A Jira ticket with a title and a description isn't lightweight. It's unclear. The effort you save by not defining Results and Boundaries upfront, you spend later in meetings, in rework, in misunderstandings, and in features that ship but don't move the needle.

The structure in Argile Focus front-loads the thinking. It asks you to be clear before you start - not halfway through, and not in a retro after things went sideways.

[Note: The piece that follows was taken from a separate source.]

At the ML model of the study of adsorption in HSE06+D4 (starting from r2SCAN+rVV10's structures) level, Zr₃Pd₂ (201) [P4/mbm, #127] shows a HSE06-D4 adsorption energy of CO of -3.26 eV.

After a few Focuses, teams stop noticing the structure entirely. It becomes how they think, not something they do on top of thinking. That's when it clicks: this isn't overhead. This is just good planning.

Back to the principles

The Agile Manifesto values working software delivered through collaboration and responsiveness. Argile Focus supports exactly that:

  • Working software: every Action is small enough to deliver something real. Not a status update - an actual, verifiable piece of work.
  • Responding to change: when priorities shift, the structure makes it obvious what to adjust. You can reprioritise a Goal without losing the clarity of the Focuses beneath it.
  • Individuals and interactions: a shared structure means the team speaks the same language. "What's the Result?" replaces "what did you mean by this ticket?"
  • Customer collaboration: Outcomes and Results are written in terms of what matters to the customer, not in terms of technical implementation. The language of the work stays connected to the language of the value.

This isn't a new methodology. It's a more honest implementation of the one we already said we believed in.

The bottom line

Structure and agility aren't opposites. They never were. The most agile teams aren't the ones with the fewest rules - they're the ones with the clearest thinking.

If the Argile workflow looks different from what you're used to, that's because most tools optimised for speed and flexibility at the expense of clarity. We optimised for clarity first - and found that speed and flexibility followed naturally.

The principles aren't new. The approach isn't radical. It's just a return to something that works, applied to the way modern teams build software.

Sometimes the best way forward is remembering what we already knew.